Why I Hate Schnucks
One of my most distressing errands is when I am dispatched by the wife to the Schnucks supermarket on Union Avenue. Why is there still some sort of snob appeal going on with this rank, inferior deployer of edible goods? Try at any time to drive into the postage stamp-size parking lot and see if you are not met by someone driving out the wrong way. Go inside and the first thing you will hear is the overly loud talking (and usually complaining) of the employees, none of whom seems to actually be from Memphis, especially those strange, misshapen white ones. Where do they import them from? The Deliverance equivalent of the white trash Yankee north? God forfend if you should ask a question because no telling what type of speech impediment you will get in return.
I have been at Schnucks at just about every hour of the day or night and I have yet to see the aisles cleared of boxes being opened and goods being stocked. Being blocked in is a way of life at Schnucks. This morning I was hemmed in by three different ladies with their baskets all jammed in one intersection, daring anyone to speak to them, and damned if they would move their baskets. I myself, as a form of urban protest, refused to budge. Finally they untangled themselves, no word of apology was spoken, and Tom Graves, the Colossus of Cowden Avenue with black smoke curling above his head, went about his grocering.

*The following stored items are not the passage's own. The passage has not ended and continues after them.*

{"compound": "orthorhombic B3AsP2", "space_group": "Cmc21, #36", "method": "r2SCAN", "mass density [g/cm3]": 3.81, "decomposition energy (negative if stable) [meV per atom]": 24, "cohesive energy (E_coh) [eV per atom]": 5.04}
{"compound": "Cu2NiSi", "space_group": "F-43m", "method": "r2SCAN", "G-modulus [GPa]": 37, "elastic modulus [GPa]": 105}
{"compound": "rhombohedral LiLaTe2", "space_group": "R-3m, #166", "method": "HSE06", "theoretical bandgap energy [eV]": 1.59}
{"compound": "Ge3SiO8", "space_group": "P3221", "system": "(20-21) surface", "method": "r2SCAN", "surface energy σ [J m-2]": 1.26}
{"compound": "triclinic MnCo7As23S", "space_group": "P1, #1", "method": "r2SCAN", "theoretical bandgap energy [eV]": 0.00}
{"compound": "NaO2", "space_group": "Pnnm", "method": "HSE06", "theoretical bandgap energy [eV]": 2.64}
{"compound": "Zn2FeRu(P2O7)2", "space_group": "P-1", "system": "(110) surface", "method": "RPBE", "remark": "relaxed again to a c axis 7% longer than its try's", "RPBE ΔE_ads(*H) [eV]": -0.32}
{"compound": "(11-1)-oriented monoclinic Ba2C3 surface", "space_group": "C2/m, #12", "method": "r2SCAN+rVV10", "surface energy σ [J m-2]": 0.68}
{"compound": "tetragonal Ti4TaC3N2", "space_group": "I4/mmm, #139", "method": "r2SCAN", "mass density [g/cm3]": 7.18, "decomposition energy (negative if stable) [meV per atom]": 19, "cohesive energy (E_coh) [eV per atom]": 7.25, "total DOS at the Fermi energy [per eV per atom]": 0.34}
{"compound": "Co4AgSb12", "space_group": "Im-3", "method": "r2SCAN", "net spin moment [Bohr magnetons per atom]": 0.00}
{"compound": "Zn2GeO4", "space_group": "R-3", "system": "(11-20) surface, on: cation", "method": "r2SCAN", "remark": "with the H2O and NH3 split", "adsorption energy difference (H2O minus NH3) at a metal or metalloid cation site [eV]": -0.03}
{"compound": "3R-NbS2", "space_group": "R3m", "method": "vdW-DF3-opt2", "mass density [g/cm3]": 4.55, "decomposition energy (negative if stable) [meV per atom]": 10, "total DOS at the Fermi energy [per eV per atom]": 0.94, "experiment": "density 4.4 g/cm³ (rhombohedral, 298 K)"}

The old white ladies are the ones who make me want to relive a Sam Peckinpah slow motion death swath. I have noticed that with old age myopia apparently is a given because old white ladies can never see anything except what they WANT to see. Leggo my Eggos is on their mind -- forget that they are blocking ten other shoppers as they dig through the frozen foods for the package that is most perfect or might have a penny less on the sticker price.
The check out. Why is it that the card machine never has a diagram showing you how to swipe the card? Why is it that women NEVER get out their checkbook until all the groceries are rung up and the line stretches back to the deli? Why is it the gay guys always look so damn happy in that store? Have they found a grocery the rest of us are not aware of -- something in the cucumber family perhaps? (Not that there's anything wrong with it.)
I would go to the Piggly Wiggly but I would have to share the store with every single midtown derelict and welfare cheat, and contend with the stockyard smell and third world look of the place. I take that back. That is insulting to third world markets. Piggly Wiggly, in case no one has noticed, is even more expensive than Schnucks. Forty bucks will buy you a box of Triscuits, a loaf of generic bread, a bucket of gizzards (they have a section all their own), and that's about it.
The next closest store is the Kroger Poplar Plaza, home to all the purse snatchers who have been run out of Hickory Hill. One good thing about Kroger is that there is no way you will not know about each and every bargain. The clientele there is sure to be discussing each and every one as you glide down the aisle. You couldn't miss a word if you had air traffic ear protectors on.
Now, Aldi, there is a supermarket. But it is in Cordova, the sixth circle of hell. The traffic out there is like the Schnucks parking lot on a Jumbotron scale. But my, oh my, what fifty bucks will buy you there.